Theresa May became Britain's new prime minister on Wednesday, accepting an invitation to govern from Queen Elizabeth after the resignation of David Cameron. She promised to lead a “one-nation” government dedicated to social justice and making “Britain a country that works for everyone.”
Alluding to the tough negotiations that lie ahead over Britain's exit from the European Union, May said, “we face a time of great national change.”
But she said Britain would “rise to the challenge” and forge “a bold new positive role” in the world.
May began appointing new Cabinet ministers Wednesday evening. Former London Mayor Boris Johnson was appointed Britain's new foreign secretary, one of the biggest jobs in government.
Johnson was one of the leaders of the campaign to leave the European Union. He had hoped to become British prime minister but saw his dream fade amid Conservative Party plotting after last month's vote.
Veteran Conservative euroskeptic David Davis was appointed to lead Britain's exit talks with the European Union.
Prime Minister Theresa May named Davis, a longtime advocate of leaving the EU, to the newly created post of secretary of state.
Davis is a long-serving lawmaker who often clashed with May when she was home secretary over privacy and free-speech issues. He has criticized British spies' snooping powers for being too intrusive.
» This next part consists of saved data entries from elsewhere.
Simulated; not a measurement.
{"formula": "Na2Ni(C5O5)2·6H2O", "space_group": "P-1", "property": "electric field gradients and quadrupole couplings", "method": {"name": "r²SCAN+U+rVV10 (U = 2.4 eV on Ni)", "program": "our DFT code", "known_error": "In our tests on 74 crystals, none a known magnet or with a U, 83 quadrupole couplings lay typically 10% from the measured ones, but small ones can be far off, and in four salts with nearly degenerate d orbitals Fe's Mössbauer splittings were mostly 1.6 to 3 times too large."}, "notes": ["The gradients are for atoms at rest. Vzz is the tensor's principal value of largest size. A coupling is the size of eQVzz/h, for the isotope's tabulated quadrupole moment Q (Stone, IAEA, INDC(NDS)-0833, 2021). A site's number counts its element's sites in the structure's order.", "The gradient at Ni is less sure than the known error says. In our repeats of gradients over 0.3 × 10²¹ V/m² that passed our other checks, our DFT code's and VASP's sizes differed by over a quarter at 17 of 48 sites of Ni and 12 of 44 of Ir, against 4% of all others.", "The gradients are those of the magnetic state, whose order, uneven filling of the orbitals or slight distortion can give a site a gradient or an asymmetry that the structure's symmetry forbids. Where it makes a site's atoms differ, the largest is given. An NQR line leaves out the hyperfine field of that order, which would split it.", "Our tests had no ²H. Where water or a CH₃, NH₃ or NH₄ group turns, a measured coupling is an average, and can be far smaller.", "The remaining notes are on the crystal's structure and ground state.", "In our tests on oxides of divalent Mn or Ni, the gap in r²SCAN with a U was mostly too narrow, by up to 1.8 eV.", "r²SCAN+U+rVV10 can choose the wrong magnetic order, or give one to a crystal that really has none."], "caution": "Some of these results are doubtful; see the notes after them.", "values": {"sites": {"Na": {"Vzz_1e21_V_per_m2": -0.65, "asymmetry": 0.38, "Vzz_axis": "at 35° to its shortest bond (to O)", "isotope": "23Na", "quadrupole_coupling_size_MHz": 1.63, "highest_NQR_line_MHz": 0.836}, "Ni": {"Vzz_1e21_V_per_m2": -4.63, "asymmetry": 0.83, "isotope": "61Ni", "quadrupole_coupling_size_MHz": 18.2, "highest_NQR_line_MHz": 10.1}, "H1": {"Vzz_1e21_V_per_m2": 3.67, "asymmetry": 0.12, "isotope": "2H", "quadrupole_coupling_size_MHz": 0.254, "highest_NQR_line_MHz": 0.198}, "H2": {"Vzz_1e21_V_per_m2": 3.64, "asymmetry": 0.12, "isotope": "2H", "quadrupole_coupling_size_MHz": 0.251, "highest_NQR_line_MHz": 0.196}, "H3": {"Vzz_1e21_V_per_m2": 3.72, "asymmetry": 0.11, "isotope": "2H", "quadrupole_coupling_size_MHz": 0.257, "highest_NQR_line_MHz": 0.2}, "H4": {"Vzz_1e21_V_per_m2": 2.76, "asymmetry": 0.13, "isotope": "2H", "quadrupole_coupling_size_MHz": 0.19, "highest_NQR_line_MHz": 0.149}, "H5": {"Vzz_1e21_V_per_m2": 3.36, "asymmetry": 0.12, "isotope": "2H", "quadrupole_coupling_size_MHz": 0.232, "highest_NQR_line_MHz": 0.181}, "H6": {"Vzz_1e21_V_per_m2": 2.82, "asymmetry": 0.12, "isotope": "2H", "quadrupole_coupling_size_MHz": 0.195, "highest_NQR_line_MHz": 0.152}, "C1": {"Vzz_1e21_V_per_m2": 3.52, "asymmetry": 0.7}, "C2": {"Vzz_1e21_V_per_m2": 3.61, "asymmetry": 0.75}, "C3": {"Vzz_1e21_V_per_m2": 3.7, "asymmetry": 0.42}, "C4": {"Vzz_1e21_V_per_m2": 3.79, "asymmetry": 0.39}, "C5": {"Vzz_1e21_V_per_m2": 4.11, "asymmetry": 0.33}, "O1": {"Vzz_1e21_V_per_m2": -13.7, "asymmetry": 0.81, "isotope": "17O", "quadrupole_coupling_size_MHz": 8.46, "highest_NQR_line_MHz": 2.31}, "O2": {"Vzz_1e21_V_per_m2": -11.8, "asymmetry": 0.62, "isotope": "17O", "quadrupole_coupling_size_MHz": 7.32, "highest_NQR_line_MHz": 2.06}, "O3": {"Vzz_1e21_V_per_m2": -10.8, "asymmetry": 0.7, "isotope": "17O", "quadrupole_coupling_size_MHz": 6.71, "highest_NQR_line_MHz": 1.86}, "O4": {"Vzz_1e21_V_per_m2": -14.3, "asymmetry": 0.19, "isotope": "17O", "quadrupole_coupling_size_MHz": 8.86, "highest_NQR_line_MHz": 2.64}, "O5": {"Vzz_1e21_V_per_m2": -11.3, "asymmetry": 0.68, "isotope": "17O", "quadrupole_coupling_size_MHz": 7.01, "highest_NQR_line_MHz": 1.96}, "O6": {"Vzz_1e21_V_per_m2": -14.8, "asymmetry": 0.11, "isotope": "17O", "quadrupole_coupling_size_MHz": 9.19, "highest_NQR_line_MHz": 2.75}, "O7": {"Vzz_1e21_V_per_m2": -12.8, "asymmetry": 0.87, "isotope": "17O", "quadrupole_coupling_size_MHz": 7.92, "highest_NQR_line_MHz": 2.14}, "O8": {"Vzz_1e21_V_per_m2": -16.2, "asymmetry": 0.07, "isotope": "17O", "quadrupole_coupling_size_MHz": 10.0, "highest_NQR_line_MHz": 3.0}}}, "structure": {"cell": {"a": 6.747, "b": 7.851, "c": 8.538, "alpha": 101.85, "beta": 111.25, "gamma": 97.2}, "sites": [["Na", "2i", 0.2436, 0.0065, 0.4953], ["Ni", "1a", 0, 0, 0], ["H", "2i", 0.1384, 0.3221, 0.595], ["H", "2i", 0.1321, 0.2496, 0.7509], ["H", "2i", 0.2822, 0.8739, 0.808], ["H", "2i", 0.3073, 0.8146, 0.0465], ["H", "2i", 0.3186, 0.7383, 0.6615], ["H", "2i", 0.4159, 0.0213, 0.1311], ["C", "2i", 0.1856, 0.318, 0.252], ["C", "2i", 0.1893, 0.3505, 0.093], ["C", "2i", 0.258, 0.4882, 0.385], ["C", "2i", 0.28, 0.5372, 0.1227], ["C", "2i", 0.3264, 0.6259, 0.3072], ["O", "2i", 0.0922, 0.215, 0.6251], ["O", "2i", 0.1217, 0.1636, 0.261], ["O", "2i", 0.118, 0.2289, 0.9518], ["O", "2i", 0.264, 0.5146, 0.5354], ["O", "2i", 0.2884, 0.9357, 0.034], ["O", "2i", 0.3065, 0.6074, 0.0125], ["O", "2i", 0.3464, 0.8651, 0.722], ["O", "2i", 0.4059, 0.7857, 0.3819]], "relaxed_in": "r²SCAN+U+rVV10 (U = 2.4 eV on Ni)", "starting_structure": "a measured one from the Crystallography Open Database"}, "ground_state": {"method": "r²SCAN+U+rVV10", "program": "our DFT code", "energy_above_hull_meV_per_atom": 163, "magnetic_order": "ferromagnetic", "kind_of_order_is_decided_in_this_method": false}, "notes_on_the_results": {"notes": ["Where the asymmetry is near 1, Vzz's sign and axis say little.", "The remaining notes are on the crystal's structure and ground state.", "The magnetic order is undecided, since the lowest states are too close to rank with confidence."]}, "run_times": {"this_property": ["Our DFT code, r²SCAN+U+rVV10 single point with electric field gradients (41 atoms, 120 k-points, spin-polarised): 90 s on 16 vCPUs (AMD EPYC)."]}}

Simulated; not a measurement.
{"formula": "TaMnRuRh", "space_group": "F-43m", "property": "relaxed structure and formation energy", "method": {"name": "r²SCAN", "program": "dft", "known_error": "On magnetic metals in our tests, it missed measured formation enthalpies by 0.08 eV per atom and volumes by 2% on average. Its competing phases and elements may have used any of our builds. Put on one zero, their energies agreed within 0.13 meV per atom in nine of ten, but about one magnetic run in fifty ended in another state."}, "notes": ["A learned potential took the relaxation's first steps, and DFT finished it. No distortion of lower symmetry was looked for, except any that an order of spins or orbitals brings, so the crystal may be unstable against one.", "The values with spin–orbit coupling rest on a further run, with no atom moved and the spins started along c. All the others leave it out.", "The hull is built from a list of measured and predicted phases of these elements, in the same method. Most of those were relaxed by a learned potential and then loosely by DFT, which in a few left the potential's cell as it was.", "In our tests the cohesive energies of 22 transition metals missed by 0.4 eV per atom on average, and a compound carries its elements' errors in proportion.", "The states at the Fermi level are averaged over about 0.1 eV.", "Our list of phases has no other structure of this formula, so none was compared.", "r²SCAN can give a metal moments that are too large, or that the real one lacks, and can choose the wrong order."], "structure": {"cell": {"a": 6.198}, "sites": [["Ta", "4a", 0, 0, 0], ["Mn", "4b", 0.5, 0.5, 0.5], ["Ru", "4c", 0.25, 0.25, 0.25], ["Rh", "4d", 0.75, 0.75, 0.75]], "relaxed_in": "r²SCAN", "before_relaxation": {"source": "a calculated one from the Alexandria database", "space_group": "F-43m", "cell": {"a": 6.23}, "sites": [["Ta", "4a", 0, 0, 0], ["Mn", "4b", 0.5, 0.5, 0.5], ["Ru", "4c", 0.25, 0.25, 0.25], ["Rh", "4d", 0.75, 0.75, 0.75]]}}, "values": {"formation_energy_eV_per_atom": -0.516, "energy_above_hull_meV_per_atom": 0, "cohesive_energy_eV_per_atom": 6.25, "band_gap_eV": 0.0, "states_at_fermi_level_per_eV_per_atom": 0.16, "unenhanced_sommerfeld_coefficient_mJ_per_K2_per_mol_of_atoms": 0.39, "density_g_per_cm3": 12.27, "volume_Å3_per_atom": 14.88, "magnetic_order": "ferromagnetic", "kind_of_order_is_decided_in_this_method": true, "net_moment_μB_per_formula_unit": 4.9, "formation_energy_with_spin_orbit_eV_per_atom": -0.52, "band_gap_with_spin_orbit_eV": 0.0, "states_at_fermi_level_with_spin_orbit_per_eV_per_atom": 0.17, "dimensions_of_bonding": 3, "is_polar": false, "nearest_neighbours_Å": {"Mn–Ru": 2.68, "Ta–Rh": 2.68}, "neighbours": {"Ta": "4 Rh at 2.68 Å, 4 Ru at 2.68 Å and 6 Mn at 3.10 Å", "Mn": "4 Ru at 2.68 Å, 4 Rh at 2.68 Å and 6 Ta at 3.10 Å", "Ru": "4 Mn at 2.68 Å, 4 Ta at 2.68 Å and 6 Rh at 3.10 Å", "Rh": "4 Ta at 2.68 Å, 4 Mn at 2.68 Å and 6 Ru at 3.10 Å"}, "lowest_mixture_of_other_formulas": [{"formula": "Ta2MnRu3", "space_group": "P4/mmm", "share_of_atoms": 0.5, "formation_energy_eV_per_atom": -0.429, "structure_is_from": "Alexandria"}, {"formula": "Mn2Rh", "space_group": "Cmcm", "share_of_atoms": 0.25, "formation_energy_eV_per_atom": -0.39, "structure_is_from": "Alexandria"}, {"formula": "TaRh2", "space_group": "I4_1/amd", "share_of_atoms": 0.25, "formation_energy_eV_per_atom": -0.633, "structure_is_from": "our own calculations"}], "energy_above_that_mixture_meV_per_atom": -46}, "notes_on_the_results": {"notes": ["The formation energy is relative to bcc Ta, antiferromagnetic δ-Mn (lower in r²SCAN than its usual form), hcp Ru and fcc Rh.", "Its electrons could fill whole bands, but these overlap the next by at least 1.61 eV."]}, "run_times": {"relaxation_and_ground_state": ["The learned potential PET-OMat, first guess at the structure, which DFT may not use (4 atoms): 11 s on 4 vCPUs (AMD EPYC).", "r²SCAN single point, 7 runs (spin-polarised): from 5 s (4 atoms, 8×8×8 k-mesh, light settings) to 21 s (16 atoms, 128 k-points, light settings) on 4 vCPUs (AMD EPYC), summing to 80 s.", "r²SCAN single point (8 atoms, 864 k-points, spin-polarised): 10 s on 16 vCPUs (AMD EPYC).", "r²SCAN relaxation (4 atoms, 9×9×9 k-mesh, spin-polarised, 4 steps): 9 s on 4 vCPUs (AMD EPYC).", "r²SCAN relaxation, 2 runs (spin-polarised, 4 steps): 8 s (4 atoms, 15×15×15 k-mesh) and 8 s (8 atoms, 392 k-points) on 16 vCPUs (AMD EPYC).", "r²SCAN single point with band energies (4 atoms, 15×15×15 k-mesh, bands at 132 k-points, spin-polarised): 20 s on 4 vCPUs (AMD EPYC).", "r²SCAN single point with density of states (4 atoms, 13×13×13 k-mesh, spin-polarised): 17 s on 4 vCPUs (AMD EPYC).", "r²SCAN+SOC single point with density of states (4 atoms, 13×13×13 k-mesh): 25 s on 16 vCPUs (AMD EPYC).", "Together these used 23 vCPU-minutes."]}}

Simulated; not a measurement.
{"material": "amorphous Sb₂₃Si₉Ge₇Se₃₄.₂S₂₆.₈", "family": "chalcogenide glasses", "design": {"Ge": 7, "As": 0, "Sb": 23, "Si": 9, "Ga": 0, "chalcogens": {"Se": 56, "S": 44}}, "nominal_atomic_percent": {"Sb": 23, "Si": 9, "Ge": 7, "Se": 34.16, "S": 26.84}, "method": "One small cell of this glass, which a learned potential quenched from the melt. r²SCAN-D3 in the DFT code relaxed the atoms without spin, in a cell whose volume the potential had set, and HSE06 was run on the result. A gap lies between a cell's highest filled and lowest empty levels at Γ. The gap without tail states leaves about four orbitals per hundred atoms out of each band. The formation energy is from the elements' crystals, with no correction. The quench is many orders of magnitude faster than any real melt's, and the glass has no hydrogen or pores, so a deposited film may be denser or lighter. This composition may crystallise or unmix when it is really melted. In tests r²SCAN-D3 lowered the potential's resting cells by 20 to 75 meV/atom, so the potential's structures are approximate.", "check_against_measurements": "None of these values has been checked against measurements.", "atoms_in_the_cell": {"Ge": 5, "S": 21, "Sb": 18, "Se": 27, "Si": 7}, "shows_crystalline_order": false, "formation_energy_ev_per_atom": -0.304, "r2scan_gap_ev": 1.33, "r2scan_gap_without_tail_states_ev": 2.061, "hse06_gap_ev": 1.782, "hse06_gap_without_tail_states_ev": 2.516, "relaxation": {"converged": true, "steps": 22, "energy_change_ev": -2.587, "largest_force_left_ev_per_angstrom": 0.042}, "structure_from_the_learned_potential": {"cubic_cell_side_angstrom": 13.304, "positions_angstrom": {"Ge": [[2.707, 7.001, 3.771], [4.964, 12.815, 2.761], [7.073, 10.596, 8.8], [12.731, 11.036, 10.041], [11.314, 12.204, 7.328]], "S": [[6.228, 6.542, 4.718], [9.568, 2.082, 1.276], [13.027, 10.129, 3.756], [10.977, 3.586, 4.079], [1.417, 12.714, 5.167], [12.138, 9.334, 11.353], [3.189, 4.44, 10.348], [9.075, 9.784, 9.299], [9.838, 7.821, 6.069], [12.308, 2.682, 9.705], [8.419, 13.007, 12.334], [6.152, 5.58, 9.03], [6.464, 9.13, 7.24], [4.385, 11.625, 0.962], [11.889, 0.613, 12.566], [12.572, 0.801, 2.911], [2.196, 7.819, 5.9], [1.66, 7.688, 9.291], [10.192, 11.849, 1.539], [9.298, 2.531, 11.044], [4.228, 7.262, 11.581]], "Sb": [[3.533, 0.197, 6.104], [10.67, 1.132, 4.443], [1.878, 0.862, 10.652], [7.929, 4.826, 4.312], [9.946, 9.655, 4.42], [13.094, 7.45, 5.63], [7.821, 11.518, 0.902], [8.353, 7.789, 8.035], [10.416, 4.285, 9.736], [1.983, 11.61, 1.385], [2.157, 10.641, 4.173], [12.699, 7.259, 10.147], [3.976, 2.23, 0.574], [3.706, 4.518, 7.001], [12.907, 8.624, 1.79], [0.651, 3.443, 5.304], [6.853, 3.148, 8.689], [11.847, 2.868, 1.848]], "Se": [[10.653, 12.59, 9.716], [3.017, 4.528, 4.452], [5.729, 2.994, 6.359], [5.852, 7.491, 1.218], [5.601, 10.666, 10.637], [13.077, 5.213, 6.979], [7.155, 0.207, 2.447], [3.167, 11.878, 8.155], [0.593, 6.119, 12.161], [9.131, 6.47, 2.685], [9.391, 11.649, 6.023], [6.516, 4.471, 12.281], [7.408, 9.711, 3.67], [0.21, 6.393, 3.164], [1.421, 11.671, 11.226], [6.628, 3.671, 2.361], [3.497, 1.365, 3.008], [4.532, 0.972, 10.723], [12.905, 10.47, 7.727], [4.985, 11.595, 4.823], [1.57, 1.709, 13.115], [1.963, 9.076, 0.847], [12.085, 1.034, 6.617], [2.049, 2.513, 7.391], [6.84, 12.86, 8.135], [3.414, 4.743, 0.986], [9.173, 3.632, 7.57]], "Si": [[7.172, 7.541, 3.084], [2.403, 6.409, 10.821], [5.035, 5.427, 10.828], [10.035, 0.264, 0.287], [11.042, 1.359, 10.74], [5.641, 5.203, 1.0], [4.967, 12.489, 9.405]]}}, "structure_relaxed_by_dft": {"cubic_cell_side_angstrom": 13.304, "positions_angstrom": {"Ge": [[2.927, 6.644, 3.827], [4.868, 12.753, 2.598], [7.124, 10.595, 8.714], [12.982, 10.837, 10.082], [12.185, 12.254, 6.72]], "S": [[6.6, 6.734, 4.908], [9.516, 1.924, 0.933], [12.939, 10.175, 3.885], [11.015, 3.683, 3.6], [1.433, 12.984, 5.183], [12.222, 9.429, 11.618], [3.208, 4.471, 10.649], [8.998, 9.59, 9.246], [10.137, 8.036, 5.907], [12.45, 2.751, 9.88], [8.404, 12.731, 12.01], [5.982, 6.157, 9.304], [6.502, 9.451, 6.922], [4.184, 11.517, 0.883], [11.901, 0.274, 12.422], [12.305, 0.613, 2.914], [2.637, 7.501, 6.039], [1.631, 7.527, 9.477], [10.045, 11.697, 1.378], [9.305, 1.933, 10.579], [3.948, 7.359, 11.911]], "Sb": [[3.577, 0.436, 6.136], [10.314, 1.259, 4.253], [1.912, 0.704, 10.592], [8.214, 4.947, 4.208], [10.07, 9.805, 4.211], [0.214, 7.385, 5.87], [7.684, 11.334, 0.686], [8.278, 7.885, 7.53], [10.382, 4.102, 10.162], [1.825, 11.481, 1.643], [2.249, 10.761, 4.412], [12.593, 7.462, 10.167], [3.982, 2.202, 0.496], [3.28, 4.602, 7.124], [12.865, 8.521, 2.076], [0.261, 3.074, 5.515], [6.874, 3.841, 8.924], [11.836, 2.589, 1.537]], "Se": [[11.31, 12.481, 9.297], [2.971, 4.24, 4.593], [5.679, 3.488, 6.692], [5.628, 7.517, 1.511], [5.538, 10.602, 10.493], [12.981, 5.104, 7.064], [7.021, 0.156, 2.063], [3.213, 11.976, 8.022], [0.303, 6.032, 12.282], [9.157, 6.637, 2.49], [9.849, 11.899, 5.721], [6.485, 4.673, 12.474], [7.426, 9.913, 3.459], [0.289, 6.325, 3.402], [1.629, 11.51, 11.269], [6.526, 3.745, 2.631], [3.358, 1.244, 2.834], [4.503, 1.003, 10.618], [12.908, 9.717, 8.033], [4.875, 11.692, 4.708], [1.605, 1.721, 12.976], [1.916, 8.914, 1.165], [11.494, 1.612, 6.569], [1.856, 2.306, 7.504], [6.93, 12.936, 8.198], [3.334, 4.663, 1.145], [9.195, 4.394, 7.852]], "Si": [[7.238, 7.706, 3.117], [2.212, 6.334, 11.133], [4.947, 5.671, 11.1], [9.938, 0.039, 0.007], [11.264, 1.116, 10.546], [5.547, 5.239, 1.216], [4.998, 12.494, 9.342]]}}, "run_times": ["a learned potential's quench at 0.5 K/ps in LAMMPS, 4 melts to a run, 4 runs (399 to 401 atoms): 4,468 to 4,706 s each on 4 vCPUs (Intel Xeon).", "a learned potential's quench of 6 small cells in LAMMPS (79 atoms): 231 s on 4 vCPUs (AMD EPYC).", "r²SCAN-D3 relaxation, 6 runs (77 to 79 atoms): 190 to 430 s each on 16 vCPUs (AMD EPYC, Intel Xeon).", "r²SCAN-D3 single point, 6 runs (77 to 79 atoms): 10 to 22 s each on 16 vCPUs (AMD EPYC, Intel Xeon).", "HSE06 single point, 6 runs (77 to 79 atoms): 26 to 43 s each on 16 vCPUs (AMD EPYC, Intel Xeon)."]}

Meanwhile, May’s former job of home secretary was given to Amber Rudd, Britain's former energy secretary, making two of the top four jobs in the government held by women
In a carefully orchestrated political ballet, Cameron made his final appearance as prime minister in Parliament, turning the usually raucous prime minister's questions session into a time for praise, thanks, gentle ribbing, cheers — and a sprinkle of criticism.
Then, after a rousing speech defending his government's legacy, he and his family left his home at 10 Downing Street for the last time and made the short drive to Buckingham Palace. Soon after, the palace confirmed that Cameron had “tendered his resignation as prime minister and First Lord of the Treasury, which her majesty was graciously pleased to accept.”
Minutes later, May arrived at the palace, accompanied by her husband Philip. Royal officials released a photo of May curtseying to the monarch and confirmed the queen had “requested her to form a new administration.”
May, 59, has been Britain's home secretary, in charge of immigration and law and order, for the past six years. She has the tough task of calming the country and global financial markets after the upheaval that has followed Brexit vote.
Although May backed remaining in the EU, she has reassured “leave” supporters that “Brexit means Brexit, and we will make a success of it.”
She is under pressure — both from pro-Brexit Conservatives and other EU leaders — to start formal exit talks with the bloc. But Tony Travers of the London School of Economics said May would likely not rush to trigger Article 50 of the EU constitution, which starts a two-year countdown to a final exit.